Rauschenberg's "Bed" is a lovely example of exactly this idea because he literally took his pillow, sheets and quilt and painted directly on those items. Then he hung it vertically in a gallery on display for all to see. He created his art out of thing in his life - thus bringing together art and life into one thing.
Rauschenberg was part of this Neo-Dada art movement, in which his "Bed" artwork was a rejection of what's called "indexical trace." Indexical trace is not unlike what we refer to as "painterly strokes" meaning that within an artwork you can tell where the artist has been. Look at Jackson Pollock's work - any of it really - and you can see where his arm moved with the brush stroke, and then in his later and more famous paintings, you can see the places in which he stood and walked around the canvas dropping a paint trail as he went. De Kooning is also a wonderful example, because his brush strokes are very pronounced in all of his artworks. You can see exactly where he moved his hand and arm while he was creating his masterpieces.
But Rauschenberg was so not all about being able to see where his brush stroked the canvas, he wanted to leave those ideas behind and do something different.
Greenberg was about many things - and some of those things being abstract painting and non-representational paintings done on a flat surface and not made to be something they weren't. A lot of artists really hated Greenberg and what he brought to the table, and in the 60s they started to fully reject what this "great" critic had to say about art and his idea of what good art should be.
Rauschenberg isn't the only one who rejected Greenberg's ideas by making jokes out of what was said about good art. Jasper Johns rejected Greenberg's "rules" also and openly and defiantly applied Greenberg's rules to his painting "Flag."
Flags are abstract pieces of art printed on fabric most of the time, and they are non-representational. We only know what the thirteen stripes and fifty stars of the American flag represent because that's what someone told us they are there for. But really, there aren't stars on the American flag - it's a rendition of a star, but really just triangle-y lines in an abstract sort of shape.
And Johns also didn't leave behind brush strokes in his work, it's just smooth right there on the canvas.
The point being, that Greenberg's rules about abstraction and non-representation are crap and they can't be applied to everything like Greenberg would have you believe. Essentially, the "Flag" painting is a big joke. A big middle finger from the art world to Mr. Clement Greenberg.
This attitude took on new faces as more and more artists banded together on this idea of rejecting traditional ways of going about creating "art." Because of what we know about art now, we can look back at the history of art and say "Of course this was going to happen! Just look at what those artists were doing!" When in fact, this is a mis-use of history. Lots of different things could have happened, and if we get into the origins of modernism in architecture we can talk about Lebrouste and the use of iron in buildings and all sorts of things that were considered dead ends, but led into another way of doing things that helped to advance the world of art and architecture. But that's really a whole different issue.
But you see my point.
And it wasn't just the rejection of Greenberg that influenced the advancement of art either, it was also artists like Claes Oldenburg and his crazy pieces of public 'pop' art that helped get art back to being joined with life. His work "The Store" done in 1961 helped bring art and life together in a way that hadn't really been done before.

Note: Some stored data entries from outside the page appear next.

Computed properties of CoPt3Si8 (Cmmm)

This crystal was derived from CoNi3Si8 (Cmmm; itself made from NiSi2 by substitution) by replacing Ni by Pt.

Structure relaxed by PBE in the program VASP. Also run on that structure: r2SCAN (VASP). Relaxed separately: the machine-learned potential MACE-MPA-0.

Computing times, on virtual CPUs of a shared server
Method | k-points | One run
PBE (VASP) | 5×5×8 | 3.6 min on 1 CPU
r2SCAN (VASP) | 5×5×8 | 5.9 min on 4 CPUs
MACE-MPA-0 | n/a | under 1 s on 1 CPU
One run is the wall time to compute the 12-atom cell from scratch, at fixed geometry with those k-points, plus any analysis of its bands, orbitals and charges, which differs between methods.

The density of states is a broadened average over interpolated bands, and can be 20% or more from the value at the Fermi level itself. The properties listed below are for a state with no moment on Co.

The crystal is orthorhombic (Cmmm). Its primitive cell in fractional coordinates:
a, b, c = 7.018, 7.018, 3.988 Å; α, β, γ = 90°, 90°, 109.87°
Si 0.1166 0.3535 0.5
Si 0.3535 0.1166 0.5
Si 0.6269 0.3731 0
Si 0.8857 0.1143 0
Si 0.1143 0.8857 0
Si 0.3731 0.6269 0
Si 0.6465 0.8834 0.5
Si 0.8834 0.6465 0.5
Co 0 0 0.5
Pt 0 0.5 0
Pt 0.5 0.5 0.5
Pt 0.5 0 0

Formation energy (eV/atom): PBE gives −0.452, MACE-MPA-0 gives −0.428
Volume per atom (Å³): PBE gives 15.39, MACE-MPA-0 gives 15.54
Bulk modulus (GPa): MACE-MPA-0 gives 151
Density of states within 0.4 eV of E_F (states/eV per atom): PBE gives 0.20, r2SCAN gives 0.16

It has no band gap in PBE.

At 0 K, MACE-MPA-0 finds no imaginary vibration in a supercell of 24 atoms.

Monoclinic Ga2AlInAsBi3 from first principles

This crystal was built from Ga2Al2AsSb3 (Cm; itself made from GaSb by substitution) by replacing 50% of the Al by In in an ordered pattern, then replacing Sb by Bi.

Method
VASP relaxed the cell in PBEsol, with PBE PAW potentials (Al, Ga_d, As, In_d, Bi_d), a 450 eV cutoff, Gaussian smearing of 0.1 eV. A copy was also relaxed with the machine-learned potential MACE-MPA-0 and LDA (our DFT code).

Computing times, on virtual CPUs of a shared Intel Xeon (Granite Rapids) server
Method | k-points | One run
PBEsol (VASP) | 8×8×5 | not given
LDA (our DFT code) | 8×8×5 | 2.4 min on 2 CPUs
r2SCAN+SOC (our DFT code) | 8×8×5 | 11 min on 4 CPUs
MACE-MPA-0 | n/a | under 1 s on 1 CPU
One run is the wall time to compute the 8-atom cell from scratch, at fixed geometry with those k-points, plus any analysis of its bands, orbitals and charges, which differs between methods.

The density of states is a broadened average over interpolated bands, and can be 20% or more from the value at the Fermi level itself. The orbitals' densities at the program's own Fermi level add up to more than the PBEsol density of states. Two such values in three are over 10% too low, and some by half.

Properties
Property | PBEsol | MACE-MPA-0 | LDA
Formation energy (eV/atom) | 0.012 | −0.027 | 0.000
Volume per atom (Å³) | 30.75 | 31.87 | 29.81
Bulk modulus (GPa) | n/a | 41 | n/a
Density of states at E_F (states/eV per atom) | 0.07 | n/a | 0.07

It has no band gap in PBEsol.

Stability
At 0 K, MACE-MPA-0 finds no imaginary vibration in a supercell of 64 atoms.

Structure
The crystal is monoclinic (Cm). Its primitive cell in fractional coordinates:
a, b, c = 7.702, 7.702, 7.679 Å; α, β, γ = 99.47°, 99.47°, 33.25°
In 0.0166 0.0166 0.0039
Al 0.7452 0.7452 0.2306
Ga 0.4964 0.4964 0.5006
Ga 0.2435 0.2435 0.7661
As 0.1986 0.1986 0.0676
Bi 0.4317 0.4317 0.8059
Bi 0.9337 0.9337 0.3139
Bi 0.6845 0.6845 0.5613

Computed properties of ZnTl2SiSe4 (I-42m)

This crystal was derived from MgTl2SiSe4 (I-42m; itself a constructed crystal) by replacing Mg by Zn.

Our DFT code relaxed the cell in HSE06, with our DFT code's soft PAW datasets, plane waves to 420 eV, Gaussian smearing of 0.02 eV. A copy was also relaxed with r2SCAN (our DFT code) and the machine-learned potential PET-OMat-S.

Computing times, on virtual CPUs of a shared AMD EPYC server
Method | k-points | One run
HSE06 (our DFT code) | 5×5×5 | 77 s on 4 CPUs
HSE06 (VASP) | 3×3×3 | not given
r2SCAN (our DFT code) | 5×5×5 | 56 s on 1 CPU
GLLB-SC (GPAW) | 5×5×5 | not given
DD-RSH-CAM+SOC (our DFT code) | 3×3×3 | 2.7 min on 4 CPUs
PET-OMat-S | n/a | under 1 s on 1 CPU
One run is the wall time to compute the 8-atom cell from scratch, at fixed geometry with those k-points, plus any analysis of its bands, orbitals and charges, which differs between methods. One run of DD-RSH-CAM+SOC (our DFT code) leaves out the run for its permittivity. Semilocal runs correct the energies, forces and stresses of HSE06 (VASP) for a coarse k-mesh, and a single run's time leaves them out.

Spin-orbit coupling is left out of the properties listed below, though the crystal holds Tl.

Property | HSE06 | r2SCAN | PET-OMat-S
Band gap (eV) | 1.09 | 0.86 | n/a
Formation energy (eV/atom) | −0.600 | −0.620 | −0.522
Volume per atom (Å³) | 26.64 | 26.30 | 27.21
Harmonic-mean electron mass (m_e) | n/a | 0.312 | n/a
Harmonic-mean hole mass (m_e) | n/a | 0.62 | n/a
Highest TO phonon at Γ (cm⁻¹) | n/a | n/a | 396

In HSE06 the gap is indirect; the valence edge is mainly Se p and Tl s. SOGGA11 in the program VASP disagrees on the volume per atom, giving 37.09 Å³. PBEsol in our DFT code disagrees on the band gap, giving 0.33 eV.

At 0 K, PBEsol in our DFT code finds no imaginary vibration at the zone centre, though SOGGA11 in the program VASP finds it unstable, with imaginary vibration at the zone centre (down to 76i cm⁻¹).

The crystal is tetragonal (I-42m). Its primitive cell in POSCAR format:
ZnTl2SiSe4
1.0
-4.0712 4.0712 3.2142
4.0712 -4.0712 3.2142
4.0712 4.0712 -3.2142
Zn Si Se Tl
1 1 4 2
Direct
0 0 0
0.5 0.5 0
0.8794 0.8794 0.3094
0.43 0.1206 0
0.57 0.57 0.6906
0.1206 0.43 0
0 0.5 0.5
0.5 0 0.5

Zn has 4 Se at 2.51 Å; Si has 4 Se at 2.29 Å.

Crystal record: Y2InSn (Amm2)

The starting structure is a calculated one from the Open Quantum Materials Database.

Method
r2SCAN: meta-GGA DFT (our DFT code), gave the structure
PBEsol: plane-wave DFT (our DFT code), relaxed for itself

Computing times, on virtual CPUs of a shared AMD EPYC server
Method | k-points | One run
r2SCAN (our DFT code) | 9×9×9 | 84 s on 1 CPU
PBEsol (our DFT code) | 9×9×9 | 48 s on 1 CPU
r2SCAN+rVV10 (VASP) | 9×9×9 | not given
MS1 (VASP) | 9×9×9 | not given
HSE06 (our DFT code) | 7×7×7 | 54 s on 4 CPUs
N12-SX (VASP) | 8×8×8 | not given
One run is the wall time to compute the 4-atom cell from scratch, at fixed geometry with those k-points, plus any analysis of its bands, orbitals and charges, which differs between methods. N12-SX (VASP) takes its exact exchange from every second k-point along each axis.

The plasma energy is the unscreened one, from the bands' slopes on the Fermi surface, which was sampled on a fine grid of its own, and not on the k-mesh. It is not the plasmon's energy, which is shifted by transitions between bands. Among metals that have been measured, Drude fits to optical data mostly come within 10% of such values for simple and noble metals. They are up to about 40% lower for transition metals and their compounds, and lower still for strongly correlated ones. The mean over directions is a root mean square. The resistivity is only the part that phonons cause in a perfect, ordered crystal, by the Boltzmann equation with harmonic phonons and no thermal expansion. In tests, half of 74 compounds measured 1.1 to 2 times r2SCAN's value, or 1.2 to 2.1 times PBEsol's, in part from their defects. A quarter measured more, carbides often several times as much, and a few about a third less than was computed. The mean over directions is the inverse of the mean conductivity, and is near a polycrystal's value.

Structure
data_Y2InSn
_symmetry_space_group_name_H-M 'Amm2'
_symmetry_Int_Tables_number 38
_cell_length_a 4.296
_cell_length_b 4.555
_cell_length_c 11.402
_cell_angle_alpha 90
_cell_angle_beta 90
_cell_angle_gamma 90
loop_
_atom_site_label
_atom_site_fract_x
_atom_site_fract_y
_atom_site_fract_z
Y1 0 0 0.9994
Y2 0.5 0 0.7267
In1 0 0 0.2742
Sn1 0.5 0 0.4495

Properties
Method | Formation energy (eV/atom) | Volume per atom (Å³) | Resistivity from phonons at 300 K (mean over directions), in μΩ cm | Drude plasma energy (mean over directions), in eV
r2SCAN | −0.782 | 27.89 | 36.3 | 3.35
PBEsol | −0.711 | 26.93 | 34.4 | 3.26

It has no band gap in r2SCAN, and the states at the Fermi level are mainly Y d. It has none in HSE06 or N12-SX either.

Stability
At 0 K, r2SCAN finds no imaginary vibration in a supercell of 108 atoms.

He created things that we use every day, things that we buy in stores and made out of paper and paint. He was effectively creating a store without actually creating a store. By doing this, he was shoving the idea of kitsch and the avant-garde together in one place.
He said something very profound about art and artwork as well. Adorno was really into autonomous art, and making art be separate from society, but in fact Oldenburg took that idea and transformed it by making art that was part of the society, art that fought with society, but instead of buckling under the pressure of society his art would emerge on top and beat out all that other crappy art.
"I am for an art that is political-erotical-mystical, that does something other than sit on its ass in a museum.
I am for an art that grows up not knowing it is art at all, an art given the chance of having a staring point of zero.
I am for an art that embroils itself with the everyday crap & still comes out on top.
I am for an art that imitates the human, that is comic, if necessary, or violent, or whatever is necessary.
I am for an art that takes its form from the lines of life itself, that twists and extends and accumulates and spits and drips, and is heavy and coarse and blunt and sweet and stupid as life itself."
-Claes Oldenburg "I am for an art" 1961
And then folks, I got to thinking about what all of this means. Art takes on a life of its own. It develops and regresses and it changes and different people do different things. You can't control art, you can't take art away, and you can't ignore art.
Art stares you in the face, wherever you go it's always there. It looks at you, emotes you, provokes you, offends you, hates you, judges you, loves you, hands you everything and takes it all away again. But it does effectively one thing - art is philosophical and conceptual and it is, in fact, tied in very closely with life even though it wasn't always that way.